Reading text:
Power overwhelming!

I just had my first real try at ruling a larp.

It was a big, scary challenge to portray authority and be responsible for the experiences of everyone else, even if just in part. I’ve gathered some of the things that I learned worked well for me, so you can be inspired for when you are the one wearing the biggest hat.

I was asked to take the part of Second at Coven. This meant being being one of the three people in charge of a coven of emotionally unstable teenage witches with colossal cosmic powers . The game can best be described as a sandbox with the transsiberian railroad going straight through it. And being one of the engineers trying to drive through a sandstorm of drama, spells and feels.

The game was nordic larp, but with a lot of meta-rules and fictional lore to keep track of as well as a packed schedule of planned events that required a lot of going offgame to sort things out. This is itself was a huge job, but I’m more fascinated by how things went in regards to keeping charge of and interacting with the rest of the players during runtime.

We were three at the top: The Supreme and her two Seconds. I had the part of “The Authority”, the one who was big on rules and order, doing everything right and creating respect. So I needed to find my biggest presence for when it was necessary, but also find a way not to isolate myself. I did a couple of things, more or less intentionally, that I think really worked well to create respect. But also things to soften up and be some people could, and would want to, play with.

Task to carry out: According to the text on ruling a larp, which part did the writer have among the three at the top?

Source material:
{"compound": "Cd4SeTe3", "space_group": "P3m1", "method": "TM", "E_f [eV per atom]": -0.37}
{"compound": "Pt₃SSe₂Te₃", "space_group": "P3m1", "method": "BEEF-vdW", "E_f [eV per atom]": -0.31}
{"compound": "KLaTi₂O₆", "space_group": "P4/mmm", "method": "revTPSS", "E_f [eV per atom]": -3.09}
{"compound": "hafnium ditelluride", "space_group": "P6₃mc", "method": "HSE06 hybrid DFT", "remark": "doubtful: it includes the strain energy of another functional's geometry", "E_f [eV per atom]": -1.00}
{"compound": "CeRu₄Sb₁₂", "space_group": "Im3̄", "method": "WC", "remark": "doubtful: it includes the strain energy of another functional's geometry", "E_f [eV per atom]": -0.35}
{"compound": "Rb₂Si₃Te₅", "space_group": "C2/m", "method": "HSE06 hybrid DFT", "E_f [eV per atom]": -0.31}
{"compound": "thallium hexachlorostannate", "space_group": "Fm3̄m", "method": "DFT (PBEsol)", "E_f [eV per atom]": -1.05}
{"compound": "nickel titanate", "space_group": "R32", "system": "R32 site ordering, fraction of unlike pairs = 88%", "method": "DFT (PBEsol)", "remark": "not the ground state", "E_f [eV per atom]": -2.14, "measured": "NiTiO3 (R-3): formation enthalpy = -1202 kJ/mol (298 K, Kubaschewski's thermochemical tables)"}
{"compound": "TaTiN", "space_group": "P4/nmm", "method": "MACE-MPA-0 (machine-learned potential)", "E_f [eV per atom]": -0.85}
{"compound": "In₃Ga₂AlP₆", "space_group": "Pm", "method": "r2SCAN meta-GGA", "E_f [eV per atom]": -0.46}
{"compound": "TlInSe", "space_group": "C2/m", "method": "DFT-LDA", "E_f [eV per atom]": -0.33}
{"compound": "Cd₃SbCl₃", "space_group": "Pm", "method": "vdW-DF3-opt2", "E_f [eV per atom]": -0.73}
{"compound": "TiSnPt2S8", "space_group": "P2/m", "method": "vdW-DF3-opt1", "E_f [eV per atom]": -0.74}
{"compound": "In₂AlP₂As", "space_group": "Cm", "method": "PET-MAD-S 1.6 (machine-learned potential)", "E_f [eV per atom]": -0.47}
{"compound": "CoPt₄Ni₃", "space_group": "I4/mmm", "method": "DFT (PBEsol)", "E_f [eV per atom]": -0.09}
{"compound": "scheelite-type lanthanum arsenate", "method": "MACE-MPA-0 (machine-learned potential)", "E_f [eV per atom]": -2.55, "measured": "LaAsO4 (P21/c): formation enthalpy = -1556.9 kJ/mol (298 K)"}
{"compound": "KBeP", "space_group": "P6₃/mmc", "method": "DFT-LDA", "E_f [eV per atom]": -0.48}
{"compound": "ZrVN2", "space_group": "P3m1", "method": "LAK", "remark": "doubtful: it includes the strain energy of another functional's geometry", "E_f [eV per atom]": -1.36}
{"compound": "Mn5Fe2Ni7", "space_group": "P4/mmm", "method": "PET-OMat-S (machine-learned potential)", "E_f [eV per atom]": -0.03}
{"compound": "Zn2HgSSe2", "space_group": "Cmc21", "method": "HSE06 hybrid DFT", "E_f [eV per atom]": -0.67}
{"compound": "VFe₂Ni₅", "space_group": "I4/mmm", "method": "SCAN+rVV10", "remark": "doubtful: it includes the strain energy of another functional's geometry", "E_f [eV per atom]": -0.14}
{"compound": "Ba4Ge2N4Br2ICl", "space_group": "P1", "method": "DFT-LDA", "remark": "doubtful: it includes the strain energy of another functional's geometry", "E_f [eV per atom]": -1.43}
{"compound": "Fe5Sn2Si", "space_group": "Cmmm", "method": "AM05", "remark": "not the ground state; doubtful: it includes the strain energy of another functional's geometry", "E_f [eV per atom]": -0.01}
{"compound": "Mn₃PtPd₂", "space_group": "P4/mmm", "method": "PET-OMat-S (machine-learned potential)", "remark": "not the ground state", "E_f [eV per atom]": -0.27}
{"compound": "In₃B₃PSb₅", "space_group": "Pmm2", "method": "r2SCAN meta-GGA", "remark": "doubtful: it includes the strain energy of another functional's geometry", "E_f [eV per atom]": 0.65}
==
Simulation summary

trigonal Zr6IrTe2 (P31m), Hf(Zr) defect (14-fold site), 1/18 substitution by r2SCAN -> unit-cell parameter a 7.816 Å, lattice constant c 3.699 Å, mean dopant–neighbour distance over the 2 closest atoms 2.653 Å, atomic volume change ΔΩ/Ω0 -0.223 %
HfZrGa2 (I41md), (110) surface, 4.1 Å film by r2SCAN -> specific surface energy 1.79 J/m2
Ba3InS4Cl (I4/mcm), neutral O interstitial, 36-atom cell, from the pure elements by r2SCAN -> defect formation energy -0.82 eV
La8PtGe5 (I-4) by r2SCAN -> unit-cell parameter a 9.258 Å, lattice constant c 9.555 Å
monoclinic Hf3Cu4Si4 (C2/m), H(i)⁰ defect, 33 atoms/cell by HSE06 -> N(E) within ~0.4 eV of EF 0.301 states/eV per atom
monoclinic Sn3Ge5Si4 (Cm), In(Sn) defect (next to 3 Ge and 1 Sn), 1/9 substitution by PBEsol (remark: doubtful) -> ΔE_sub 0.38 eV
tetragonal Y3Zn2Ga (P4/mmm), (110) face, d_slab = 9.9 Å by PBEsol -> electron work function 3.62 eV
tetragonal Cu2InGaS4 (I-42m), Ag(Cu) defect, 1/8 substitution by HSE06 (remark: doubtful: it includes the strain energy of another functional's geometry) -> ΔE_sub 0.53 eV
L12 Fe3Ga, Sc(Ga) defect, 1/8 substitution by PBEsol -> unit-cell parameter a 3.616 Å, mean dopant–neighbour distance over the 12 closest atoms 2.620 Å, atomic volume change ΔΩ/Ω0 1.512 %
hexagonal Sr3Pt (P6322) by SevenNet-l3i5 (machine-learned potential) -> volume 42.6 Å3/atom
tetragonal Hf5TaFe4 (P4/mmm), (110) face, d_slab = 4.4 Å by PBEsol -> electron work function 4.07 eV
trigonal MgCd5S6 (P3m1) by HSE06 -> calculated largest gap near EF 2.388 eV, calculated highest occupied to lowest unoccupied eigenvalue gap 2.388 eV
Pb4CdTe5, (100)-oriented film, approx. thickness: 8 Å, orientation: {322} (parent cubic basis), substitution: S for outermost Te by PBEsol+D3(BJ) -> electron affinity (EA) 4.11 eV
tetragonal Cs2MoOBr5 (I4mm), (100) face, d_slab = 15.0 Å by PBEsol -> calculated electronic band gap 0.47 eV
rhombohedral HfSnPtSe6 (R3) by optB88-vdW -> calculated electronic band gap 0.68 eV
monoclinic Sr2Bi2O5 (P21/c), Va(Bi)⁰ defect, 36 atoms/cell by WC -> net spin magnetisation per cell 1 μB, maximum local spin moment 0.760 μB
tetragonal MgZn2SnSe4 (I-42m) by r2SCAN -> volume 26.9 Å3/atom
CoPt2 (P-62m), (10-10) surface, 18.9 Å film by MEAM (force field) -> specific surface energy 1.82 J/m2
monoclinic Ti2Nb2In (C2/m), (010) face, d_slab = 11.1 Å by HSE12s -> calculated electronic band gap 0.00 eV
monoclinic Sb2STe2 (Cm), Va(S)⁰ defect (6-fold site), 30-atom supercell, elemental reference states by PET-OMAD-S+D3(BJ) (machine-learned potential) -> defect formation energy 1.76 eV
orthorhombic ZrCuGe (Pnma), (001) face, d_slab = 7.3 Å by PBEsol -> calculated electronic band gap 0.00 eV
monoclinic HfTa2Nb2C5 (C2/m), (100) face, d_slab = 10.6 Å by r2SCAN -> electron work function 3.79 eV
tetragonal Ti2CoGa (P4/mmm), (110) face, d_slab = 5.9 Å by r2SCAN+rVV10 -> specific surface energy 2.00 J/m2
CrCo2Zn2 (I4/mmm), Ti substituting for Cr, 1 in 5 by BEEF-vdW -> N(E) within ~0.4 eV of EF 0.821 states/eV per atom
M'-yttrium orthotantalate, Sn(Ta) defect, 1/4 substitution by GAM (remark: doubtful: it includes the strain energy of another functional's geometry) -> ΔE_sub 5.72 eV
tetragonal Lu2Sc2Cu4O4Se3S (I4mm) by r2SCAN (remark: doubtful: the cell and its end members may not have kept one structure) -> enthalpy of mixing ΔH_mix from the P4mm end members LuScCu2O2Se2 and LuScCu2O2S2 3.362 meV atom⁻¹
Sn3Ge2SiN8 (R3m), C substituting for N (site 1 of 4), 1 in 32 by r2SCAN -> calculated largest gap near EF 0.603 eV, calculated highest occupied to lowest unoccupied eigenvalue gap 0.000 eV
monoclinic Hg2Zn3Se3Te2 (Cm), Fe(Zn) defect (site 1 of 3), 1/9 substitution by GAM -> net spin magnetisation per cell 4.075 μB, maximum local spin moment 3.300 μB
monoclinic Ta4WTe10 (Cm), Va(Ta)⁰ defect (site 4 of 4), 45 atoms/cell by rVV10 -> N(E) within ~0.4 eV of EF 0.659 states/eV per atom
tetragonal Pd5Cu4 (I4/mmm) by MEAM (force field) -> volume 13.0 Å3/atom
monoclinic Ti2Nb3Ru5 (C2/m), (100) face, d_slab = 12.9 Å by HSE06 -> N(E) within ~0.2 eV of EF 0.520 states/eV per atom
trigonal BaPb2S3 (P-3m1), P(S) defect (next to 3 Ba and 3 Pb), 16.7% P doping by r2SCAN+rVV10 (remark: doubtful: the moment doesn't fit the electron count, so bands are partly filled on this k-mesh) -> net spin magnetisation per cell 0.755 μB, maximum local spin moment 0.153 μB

Solution to the problem: The part of "The Authority", as one of the two Seconds.